Question about tramming a bridgeport

My vise is indicated in (at least well enough). My question is when and how hard to tap the stock down to seat it on parallels or the vice bottom. I was tapping it before fully tightening and I think it was bouncing back up

Tap the part down once while the vise is half snug, then tighten. If your parallels sit tight, you are good, if one or both parallels move, the part isn't seated.
 
Tap the part down once while the vise is half snug, then tighten. If your parallels sit tight, you are good, if one or both parallels move, the part isn't seated.
Okay. Now if the bottom hasn’t been machined yet do I just tap down and machine the surface even if one isn’t tight?
 
Yes, if the bottom hasn't been machined, your first reference will be the plane of your first cut. You establish square from that point forward. The only reason for splitting hairs on the first step is if you have less stock than you really need for the job and need to keep the dimensions as fat as you can. Otherwise, it's a blank slate until you make that first cut, then square everything to it using your fixed jaw, the mill tool's cutting plane, and when the part touching the parallels is faced, then you need to set the part tight to them.
 
Yes, if the bottom hasn't been machined, your first reference will be the plane of your first cut. You establish square from that point forward. The only reason for splitting hairs on the first step is if you have less stock than you really need for the job and need to keep the dimensions as fat as you can.
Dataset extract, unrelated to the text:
DFT results

* LaMg3Bi3 in P63/m: r2SCAN+rVV10 shifted to the HSE06 gap theoretical energy difference ΔE (absorption onset minus band gap) 0.36 eV, absorption threshold for vertical transitions at α = 10 μm⁻¹ 1.23 eV, direct-transition absorption coefficient α(589 nm) 49 per μm, ideal solar cell efficiency for a 0.5 μm thick absorber with direct absorption only 19.4 %
* K6Fe3Br14 in P1: r2SCAN+U+rVV10 per-atom electron population of the occupied K(3p) states 6.0, DOS-weighted average of E − E_VBM over occupied K 3p states -12.67 eV, per-atom electron population of the occupied Fe(3d) states 6.0, DOS-weighted average of E − E_VBM over occupied Fe 3d states -5.57 eV, per-atom electron population of the occupied Br(4p) states 5.6, DOS-weighted average of E − E_VBM over occupied Br 4p states -2.13 eV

Otherwise, it's a blank slate until you make that first cut, then square everything to it using your fixed jaw, the mill tool's cutting plane, and when the part touching the parallels is faced, then you need to set the part tight to them.
Thank you. That makes sense
 
My vise is indicated in (at least well enough). My question is when and how hard to tap the stock down to seat it on parallels or the vice bottom. I was tapping it before fully tightening and I think it was bouncing back up
Yes. Bounce-back is a thing. You want a dead blow hammer, and with some practice, you'll get a feel for how and where to tap. It's easier than you'd think to make things worse when seating a part in the vice. You want the part snug in the vice before whacking :grin: the part.
 
The best way to learn about how vise/fixture seating affects parts is to push the flashing green button in a production shop for your (minimum) 40 hour week. You'll see what happens when you are too fast, too tight, too loose, not seated, seated then re-tightened, seated on a fine chip, on and on. Measure all the parts that come out and you'll see where those annoying little .005 tolerances go. The only way to get parts to the level the machine is capable of is to carefully clean and seat them before the op. Deburr between fixtures. Cleanliness being like godliness and all that. If your parallels are loose after the part is tight, it's not right.
 
Berfore the Kurt style vices we used to use " hold downs ". They were like parallels with a thin edge. They were laid flat along both jaws with the part inbetween them touching the thin edge. The thicker edge against the jaws had a slight taper which drove the thin edges down when tightened. Most times the part did not need tapping down.

Don't be too concerned if the part does not sit on both parallels it may only be a couple of tenths off of the loose parallel.

My preferred method for squaring up is using vee blocks if applicable. They hold two faces vertical at once so a third face can be machined square to both at once.